DeepfakeBench: A Comprehensive Benchmark of Deepfake Detection
Zhiyuan Yan, Yong Zhang, Xinhang Yuan, Siwei Lyu, Baoyuan Wu
TL;DR
DeepfakeBench addresses the lack of a standardized benchmark for deepfake detection by providing a modular, extensible platform that unifies data processing, detectors, and evaluation protocols across 9 datasets. It implements 15 detectors spanning naive, spatial, and frequency categories and includes 9 datasets with standardized frame-based evaluation. The paper presents extensive experiments analyzing data augmentation, backbone architectures (notably Xception and EfficientNet-B4), and the impact of pretraining, revealing notable generalization gaps across cross-domain and cross-manipulation settings.

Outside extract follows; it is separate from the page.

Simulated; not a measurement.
{"formula": "Li3As", "space_group": "P6_3/mmc", "property": "shifts of the vibrations at Γ with pressure", "method": {"name": "harmonic modes at Γ, from force constants by perturbation theory in r²SCAN, in cells with 2% less and more volume, with the shape and atoms relaxed", "program": "The DFT code, with our own scripts for the modes and their slopes", "known_error": "In our tests on 14 insulators without moments, half of 62 measured slopes, all under 10 cm⁻¹ per GPa, were met within 0.4, and nine in ten within 1.1."}, "notes": ["A Grüneisen parameter is −d ln ν/d ln V, and a slope is that times the frequency over the bulk modulus, both at zero pressure and 0 K.", "In our tests, two codes' Grüneisen parameters differed by up to 0.15 for lines above 170 cm⁻¹, and mostly by up to 0.4 for those from 90 to 150, and none under 90 was compared. For a line near 90 cm⁻¹ that pressure softens fast, they were −5.9 and −4.4.", "Polar modes are taken at their transverse frequencies."], "caution": "The crystal's structure or ground state is in some doubt; see the notes after the results.", "values": {"highest_mode_slope_cm-1_per_GPa": 13.8, "highest_mode_gruneisen_parameter": 1.07, "least_gruneisen_parameter_of_modes_from_50_cm-1": -0.49, "modes": [{"frequency_cm-1": 84, "symmetry": "E2g", "allowed_in": "Raman", "gruneisen_parameter": 0.7, "slope_cm-1_per_GPa": 1.6, "kinetic_energy_and_motion": "As 92%"}, {"frequency_cm-1": 145, "symmetry": "B1g", "allowed_in": "neither Raman nor infrared", "gruneisen_parameter": 1.0, "slope_cm-1_per_GPa": 4.1, "kinetic_energy_and_motion": "As 90%"}, {"frequency_cm-1": 193, "symmetry": "A2u", "allowed_in": "infrared", "gruneisen_parameter": -0.49, "slope_cm-1_per_GPa": -2.5, "kinetic_energy_and_motion": "Li 89%"}, {"frequency_cm-1": 215, "symmetry": "E2u", "allowed_in": "neither Raman nor infrared", "gruneisen_parameter": 1.55, "slope_cm-1_per_GPa": 9.1, "kinetic_energy_and_motion": "Li 100%"}, {"frequency_cm-1": 218, "symmetry": "B1g", "allowed_in": "neither Raman nor infrared", "gruneisen_parameter": -0.1, "slope_cm-1_per_GPa": -0.6, "kinetic_energy_and_motion": "Li 92%"}, {"frequency_cm-1": 239, "symmetry": "E1u", "allowed_in": "infrared", "gruneisen_parameter": 1.55, "slope_cm-1_per_GPa": 10.1, "kinetic_energy_and_motion": "Li 81%, As 19%; stretches Li–As"}, {"frequency_cm-1": 304, "symmetry": "E2g", "allowed_in": "Raman", "gruneisen_parameter": 1.33, "slope_cm-1_per_GPa": 10.9, "kinetic_energy_and_motion": "Li 95%; stretches Li–As"}, {"frequency_cm-1": 305, "symmetry": "A2u", "allowed_in": "infrared", "gruneisen_parameter": 1.78, "slope_cm-1_per_GPa": 14.8, "kinetic_energy_and_motion": "Li 89%; stretches Li–As"}, {"frequency_cm-1": 307, "symmetry": "E1g", "allowed_in": "Raman", "gruneisen_parameter": 1.06, "slope_cm-1_per_GPa": 8.8, "kinetic_energy_and_motion": "Li 100%"}, {"frequency_cm-1": 333, "symmetry": "B1g", "allowed_in": "neither Raman nor infrared", "gruneisen_parameter": 1.57, "slope_cm-1_per_GPa": 14.2, "kinetic_energy_and_motion": "Li 98%; stretches Li–As"}, {"frequency_cm-1": 437, "symmetry": "E1u", "allowed_in": "infrared", "gruneisen_parameter": 1.25, "slope_cm-1_per_GPa": 14.8, "kinetic_energy_and_motion": "Li 97%; stretches Li–As"}, {"frequency_cm-1": 439, "symmetry": "A1g", "allowed_in": "Raman", "gruneisen_parameter": 1.26, "slope_cm-1_per_GPa": 15.0, "kinetic_energy_and_motion": "Li 100%; stretches Li–As"}, {"frequency_cm-1": 441, "symmetry": "E2g", "allowed_in": "Raman", "gruneisen_parameter": 1.21, "slope_cm-1_per_GPa": 14.6, "kinetic_energy_and_motion": "Li 97%; stretches Li–As"}, {"frequency_cm-1": 471, "symmetry": "B2u", "allowed_in": "neither Raman nor infrared", "gruneisen_parameter": 1.07, "slope_cm-1_per_GPa": 13.8, "kinetic_energy_and_motion": "Li 100%; stretches Li–As"}], "bulk_modulus_GPa": 37, "percent_change_of_axes_for_1_percent_of_volume": {"a": 0.32, "c": 0.36}}, "structure": {"cell": {"a": 4.353, "c": 7.772}, "sites": [["Li", "2b", 0, 0, 0.25], ["Li", "4f", "1/3", "2/3", 0.5848], ["As", "2c", "1/3", "2/3", 0.25]], "relaxed_in": "r²SCAN", "starting_structure": "a measured one from the Crystallography Open Database"}, "ground_state": {"method": "r²SCAN", "program": "dft", "energy_above_hull_meV_per_atom": 0, "magnetic_order": "none"}, "notes_on_the_results": {"notes": ["A separate calculation of its harmonic spectrum, by frozen waves, found no imaginary mode at its own wavevectors.", "The remaining notes are on the crystal's structure and ground state.", "Learned potentials relaxed some other structures of this formula and put them higher, and DFT didn't calculate them, so one may still be lower.", "At its size, the gap in r²SCAN is typically 20 to 40% too narrow, by our tests, and can be under half the real one."]}, "run_times": {"this_property": ["r²SCAN relaxation in a fixed cell, 5 runs (8 atoms, 405 k-points): from 7 s (1 step) to 12 s (3 steps) on 4 vCPUs (AMD EPYC), summing to 46 s.", "r²SCAN DFPT Γ-point phonons with their ground state, 3 runs (8 atoms, 144 k-points): 8 to 15 s each on 16 vCPUs, summing to 31 s.", "Together these used 11 vCPU-minutes."]}}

The benchmark and analyses enable fairer comparisons and offer insights to guide future detector design, with code and results publicly available on GitHub.
Abstract
A critical yet frequently overlooked challenge in the field of deepfake detection is the lack of a standardized, unified, comprehensive benchmark. This issue leads to unfair performance comparisons and potentially misleading results. Specifically, there is a lack of uniformity in data processing pipelines, resulting in inconsistent data inputs for detection models. Additionally, there are noticeable differences in experimental settings, and evaluation strategies and metrics lack standardization. To fill this gap, we present the first comprehensive benchmark for deepfake detection, called DeepfakeBench, which offers three key contributions: 1) a unified data management system to ensure consistent input across all detectors, 2) an integrated framework for state-of-the-art methods implementation, and 3) standardized evaluation metrics and protocols to promote transparency and reproducibility. Featuring an extensible, modular-based codebase, DeepfakeBench contains 15 state-of-the-art detection methods, 9 deepfake datasets, a series of deepfake detection evaluation protocols and analysis tools, as well as comprehensive evaluations. Moreover, we provide new insights based on extensive analysis of these evaluations from various perspectives (e.g., data augmentations, backbones). We hope that our efforts could facilitate future research and foster innovation in this increasingly critical domain. All codes, evaluations, and analyses of our benchmark are publicly available at https://github.com/SCLBD/DeepfakeBench.